Dana Holding has posted 2008 full year net income of $18m – versus a net loss of $551m in 2007 – on sales of $8.01bn, down $626m year on year but will axe more jobs this year than previously expected.


The sales decrease was due mainly to “sharply declining vehicle production levels in North America”, the supplier said in a statement, noting that the result included a one-off gain of $754m related to its emergence from chapter 11 bankruptcy reorganisation.


Dana executives later told analysts the firm would axe around 5,800 jobs worldwide this year, up from the 5,000 announced earlier. That would mean it had trimmed its workforce by about 35% compared with 2007.


Full-year earnings before interest, taxes, depreciation, amortisation, and restructuring (EBITDA) were down to $301m last year compared with $450m in 2007.


“The decline was due to significantly lower vehicle production, which was partially offset by margin improvements and cost reductions,” according to the parts supplier.
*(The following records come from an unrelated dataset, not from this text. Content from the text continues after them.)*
Relaxed structures: Y0.5Bi0.5ScO3/Sr0.5Pb0.5Hf0.5Ti0.5O3 on SrTiO3(001)

Each layer is strained to the substrate's lattice, and an alloy is one ordered cell. In a superlattice, the layers' middles were held while the interfaces relaxed.

Bulk Sr0.5Pb0.5Hf0.5Ti0.5O3, strained in its (001) plane, started from a⁻a⁻c⁺ tilts (Sr0.5Pb0.5Hf0.5Ti0.5O3), relaxed in r2SCAN:
{"group": "P-1", "cell": {"a": 5.524, "b": 5.524, "c": 8.229, "alpha": 90.01, "beta": 90.01, "gamma": 90.0}, "sites": [["Hf", "1a", 0, 0, 0], ["Hf", "1h", 0.5, 0.5, 0.5], ["O", "2i", 0.0224, 0.0172, 0.2549], ["O", "2i", 0.1973, 0.7124, 0.4997], ["O", "2i", 0.2124, 0.6974, 0.0002], ["O", "2i", 0.2815, 0.203, 0.5195], ["O", "2i", 0.2969, 0.2185, 0.9805], ["O", "2i", 0.4835, 0.4771, 0.2451], ["Pb", "2i", 0.4898, 0.0101, 0.25], ["Sr", "2i", 0.0082, 0.492, 0.75], ["Ti", "1b", 0, 0, 0.5], ["Ti", "1e", 0.5, 0.5, 0]]}

A superlattice of the two layers (6 Bi, 6 Hf, 72 O, 6 Pb, 13 Sc, 5 Sr, 5 Ti and 7 Y atoms), relaxed in r2SCAN:
120
Lattice="5.524 0 0 0 5.524 0 -0.0011 -0.0001 49.025" pbc="T T T"
O 4.592 3.721 0.134
O 3.706 0.967 0.168
Pb 0.042 2.824 2.121
O 2.534 2.845 2.06
O 0.173 5.461 2.083
Sr 2.748 5.512 2.142
Ti 0.016 -0.001 4.133
O 4.369 1.513 4.058
Hf 2.752 2.759 4.128
O 3.942 4.408 4.09
O 1.591 1.067 4.188
O 1.09 3.939 4.235
O 5.478 0.016 6.142
Pb 5.502 2.746 6.198
O 2.791 2.757 6.234
Sr 2.772 5.509 6.181
Hf 0 0 8.231
O 3.828 1.148 8.231
O 1.175 1.672 8.231
Ti 2.762 2.762 8.231
O 4.348 3.852 8.23
O 1.696 4.376 8.23
O 2.761 2.762 10.246
Sr 2.762 0 10.288
Pb -0.001 2.762 10.288
O -0.001 5.523 10.33
Ti -0.001 0 12.346
O 1.613 1.066 12.345
O 4.433 1.587 12.346
Hf 2.761 2.762 12.346
O 1.089 3.937 12.346
O 3.909 4.458 12.346
O 0 0 14.362
Sr 2.761 0 14.403
Pb 0 2.761 14.404
O 2.761 2.761 14.445
O 1.694 4.382 16.428
Hf 5.519 0.007 16.471
O 3.831 1.162 16.498
O 1.178 1.667 16.452
Ti 2.749 2.777 16.451
O 4.336 3.86 16.459
Sr 2.756 0.027 18.537
Pb 0.017 2.823 18.487
O 2.66 2.802 18.481
O 0.036 5.415 18.567
O 4.389 1.563 20.334
Ti 5.49 0.02 20.626
Hf 2.743 2.774 20.569
O 1.608 1.012 20.75
O 1.04 3.927 20.653
O 3.775 4.506 20.682
O 5.171 0.124 22.556
Y 2.911 0.164 22.609
O 2.981 2.428 22.604
Pb 5.508 2.784 22.715
O 1.83 4.536 24.115
O 0.963 1.787 24.527
Sc 2.731 2.734 24.693
Sc 0.116 5.484 24.699
O 3.777 0.979 24.97
O 4.441 3.854 25.13
Bi 0 2.503 26.638
O 0.713 0.114 26.7
O 2.168 3.062 26.696
Y 2.923 5.238 26.662
O 4.392 3.91 28.132
O 3.796 1.052 28.199
Sc 2.798 2.773 28.733
Sc 5.518 5.516 28.736
O 1.122 1.645 29.263
O 1.701 4.449 29.259
Bi 0.11 2.989 30.743
Y 2.664 0.286 30.755
O 3.39 2.483 30.752
O 4.829 5.37 30.753
O 1.104 1.654 32.235
O 1.729 4.478 32.29
Sc -0.001 0 32.784
Sc 2.761 2.762 32.784
O 3.792 1.046 33.278
O 4.418 3.869 33.333
O 0.689 0.157 34.814
Bi 5.44 2.534 34.814
O 2.138 3.039 34.814
Y 2.854 5.239 34.814
O 4.418 3.869 36.295
O 3.792 1.046 36.35
Sc -0.001 0 36.845
Sc 2.761 2.762 36.845
O 1.729 4.478 37.339
O 1.104 1.654 37.394
Y 2.668 0.285 38.875
O 3.384 2.485 38.875
Bi 0.082 2.99 38.875
O 4.833 5.367 38.875
O 1.111 1.652 40.345
O 1.727 4.474 40.396
Sc 0.005 0.003 40.891
Sc 2.76 2.765 40.896
O 3.805 1.056 41.393
O 4.413 3.882 41.449
O 0.712 0.157 42.908
Bi 5.43 2.539 42.917
O 2.142 3.046 42.914
Y 2.877 5.242 42.928
O 3.838 1.065 44.439
O 4.437 3.877 44.402
Sc 0.05 0.008 44.905
Sc 2.75 2.766 44.927
O 1.763 4.492 45.429
O 1.151 1.627 45.507
O 3.365 2.518 46.933
Y 2.676 0.32 46.977
Bi 0.035 3.012 46.983
O 4.887 5.39 46.957
O 1.111 1.635 48.497
O 1.695 4.484 48.548
Hf 5.447 0.035 48.993
Sc 2.808 2.801 48.979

Dana did not provide net profit/loss data for the fourth quarter of 2008 but said EBITDA was a $3m loss, compared to a $112m profit a year previously. Sales fell 29% to $1.5bn as North American vehicle production fell sharply and currency movements hit adversely.


“The impact of lower vehicle production drove the reduction in earnings. This decline was partially offset by higher pricing and cost savings from operational improvements,” Dana said.


Chairman and CEO John Devine said: “We expect 2009 to be even more challenging than 2008, but we believe [we are] prepared with plans to continue re-sizing our operations, improve operational performance and margins, and maintain adequate liquidity and earnings.


“These are unprecedented times that make any projections uncertain. We believe we are taking the difficult actions necessary to survive in the current environment and compete over the long term. There can be no assurances, however, if the global economy deteriorates substantially beyond our planning assumptions.”